I have edited the question filling some details and reworking the errors. Is this right now? Thank you

I want to show that the only solution to the differential equation $$x'(t)= \begin{cases} x(t)\log|x(t)| \text{ if $x(t) \neq 0$} \\ 0 \text{ if $x(t) = 0$ } \end{cases}$$ is the null one. I was provided a lengthy proof by my professor but I'm asking myself if a shorter one is possible.

My idea is the following. Suppose that there exist a solution $x \neq 0$. This implies there exists a point $t_1$ such that $x(t_1) \neq 0$. Let's suppose $t_1 > 0$ and call $t_0 = \inf_{t_0 \in [0, t_0]} \{ x(\tau) \neq 0: \tau \in [t_0, t_1]\}$. It is easy to see that $x(t_0) = 0$. By continuity, we can also suppose there exists $t_2$ such that $|f(x)| \leq \frac{1}{2}$ in $(t_1, t_2]$

For $t \in (t_0, t_2]$ we can rearrange our original equation as $$ \frac{x'(t)}{x(t) \log(x(t))} = 1$$ since we have made sure that the denominator doesn't vanish.

Integrating at both sides: $$ \int \frac{x'(t)}{x(t) \log(x(t))} = \log |\log |x(t)|| = t + K$$ for some $K \in \mathbb{R}$.

Taking limits as $t \to t_0$: $$ \lim_{t \to t_0} \log |\log |x(t)|| = -\infty \neq \lim_{t \to t_0} t + K = t_0 + K$$ and we reach a contradiction. Repeating the argument for $t_1 < 0$ shows that we must have $x = 0$, ensuring uniqueness.
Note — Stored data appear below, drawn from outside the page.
Calculations on P substituting for S in Sc5Sb3S (P-31m) (1 in 6) with HISS yield an average DOS within approximately ±0.4 eV of the Fermi level of 0.508 states/eV per atom.
Calculations on Pt2NiCu9 (P-3m1) with EAM (force field) yield a C44 of 50.52 GPa, a ν_VRH of 0.334, an isotropic aggregate V_P of 4.380 km s⁻¹, a v_t (polycrystal) of 2.186 km s⁻¹ and a Θ_D (elastic) of 322.2 K.
Calculations on a sheet of TaSn3S6Se2 (Pm) (1 layer) with r²SCAN+D3(BJ) yield a cleavage energy of 0.30 J/m^2.
Calculations on a neutral silver-site vacancy (V_Ag) in AgSn4 (#12) (30-atom supercell, Sn-rich conditions) with r²SCAN yield a ΔE_f of 0.93 eV.
With optB88-vdW, we obtain for the (010) face of CsRbTlSb (#44) (t_film = 9.3 Å) (remark: doubtful: it includes the strain energy of another functional's geometry) a surface formation energy of 0.32 J/m^2.
Calculations on the (110) face of Rh2ZnB (#63) (t_film = 13.9 Å) with GGA-PBEsol yield an E_vac − E_F of 4.36 eV.
With MACE-MPA-0 (machine-learned potential), we obtain for MgCdCoAs2O8 (P1) a cell volume per atom of 13.5 Å^3/atom.
Calculations on Cs3TaS2Se2 (Fmm2) with GGA-PBEsol yield an incompressibility of 16 GPa.
With GGA-PBEsol, we obtain for the (110) surface of Fe7Co (Fmmm) (5.9 Å film) (remark: doubtful) a magnetic moment of 1.11 μB/atom.
With SCAN, we obtain for TiCoSi (#189) (remark: doubtful: the average over energy may be far from the value at the Fermi level itself, and can even change the other way) an average DOS within approximately ±0.4 eV of the Fermi level of 0.621 states/eV per atom.
Calculations on the (100) face of Pt4Cu3 (#139) (t_film = 4.1 Å) with HISS (remark: doubtful: it includes the strain energy of another functional's geometry) yield a surface formation energy of 1.94 J/m^2.
Calculations on Hf5Ru6Sn (#71) with r²SCAN yield a cell volume per atom of 16.8 Å^3/atom.
With OFR2, we obtain for a substitutional arsenic impurity at the germanium site (As_Ge) (site 4 of 8) in Sn3Ge8Si (#156) (1 out of 24) (remark: doubtful: it includes the strain energy of another functional's geometry) a substitution energy E_sub of 0.10 eV.
Calculations on Ti6FeCo3Zn2 (#107) with PET-OMat-S (machine-learned potential) yield a cell volume per atom of 13.9 Å^3/atom.
With HSE12, we obtain for a substitutional sulfur impurity at the oxygen site (S_O) in MgH4O2At2 (#12) (1 out of 8) a calculated max. energy gap near E_F of 3.830 eV and a calculated energy gap between occupied and unoccupied states of 3.830 eV.
Calculations on Ge5Si (P21) with PET-OMAD-S (machine-learned potential) yield a lowest Γ-point phonon frequency excluding acoustic modes (imaginary reported as negative) of 34.96 cm-1.
With r²SCAN-L, we obtain for HfNbV2C4 (#160) an average DOS within approximately ±0.4 eV of the Fermi level of 0.420 states/eV per atom.
With vdW-DF3-opt2, we obtain for IrCu3 (R-3m) an average DOS within approximately ±0.2 eV of the Fermi level of 0.580 states/eV per atom.
With PET-OMat-S (machine-learned potential), we obtain for Pt3Ag2 (R-3m) (remark: without LO-TO splitting) a highest phonon wavenumber at q = 0 (without LO–TO splitting) of 172 cm-1.
With LDA, we obtain for the (0001) face of V4Mo (#166) (t_film = 13.0 Å) an average DOS within approximately ±0.2 eV of the Fermi level of 1.534 states/eV per atom.
Calculations on BaAgSeF (#129) with HSE yield a formation energy of -2.21 eV atom⁻¹.
Calculations on a neutral Mo vacancy in TaW2Mo (P4mm) (32-atom cell, from the pure elements) with HSE (remark: doubtful: it includes the strain energy of another functional's geometry) yield a ΔE_f of 4.47 eV.
With GGA-PBEsol, we obtain for a neutral In-on-Y antisite in YSc2InN4 (P2/m) (32-atom cell) a calculated max. energy gap near E_F of 0.871 eV and a calculated energy gap between occupied and unoccupied states of 0.871 eV.
Calculations on a substitutional barium impurity at the lanthanum site (Ba_La) in La2Ir2Cu (#12) (1 out of 12) with r²SCAN yield an average DOS within approximately ±0.4 eV of the Fermi level of 0.539 states/eV per atom.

Is this proof right or I am missing something? I am especially dubious about the rearrangement of the equation. For example, $0$ satisfies the original equation, but not the rearranged one. This is logical since we can't divide by $0$, but I'm not entirely sure I have not removed other posible solutions.

Thanks in advance!

Answer 1

Let $f(x)=x\log(|x|)$ ($f(0)=0$). Then $f$ is strictly decreasing on $I:=[-1/e,1/e]$. If $x$ is a solution of the IVP then, as long as it does not leave $I$ $$ x'(t)x(t)=f(x(t))x(t) \le 0, $$ thus $x(t)^2 \le 0$, thus $x(t)=0$. I particular, it can't leave I, hence $x(t)=0$ for all $t$.

Answer 2

Assuming $x\ne1, x\ne 0$, we have $\frac{dx}{x \log x}=1$. Integrating this, we get $\int \frac{d(\log x)}{\log x}=t+c$ or $\log \log x=t+c$. Thus, $x=Ce^{e^t}$ where $C>0$. We can also see that $x=0$ is not a solution as $\log 0$ is not defined. $x=1$ is a solution but it does not satisfy the initial condition.

Answer 3

$$\frac{dx}{dt}=x \log x \implies \int \frac{dx}{x \log x}=\int dt$$ Integrating taking $x=e^u$ we have $$\log u=t+C \implies \log(\log x)=t+C$$ As this cannot satisfy $x(0)=0$, so no solution.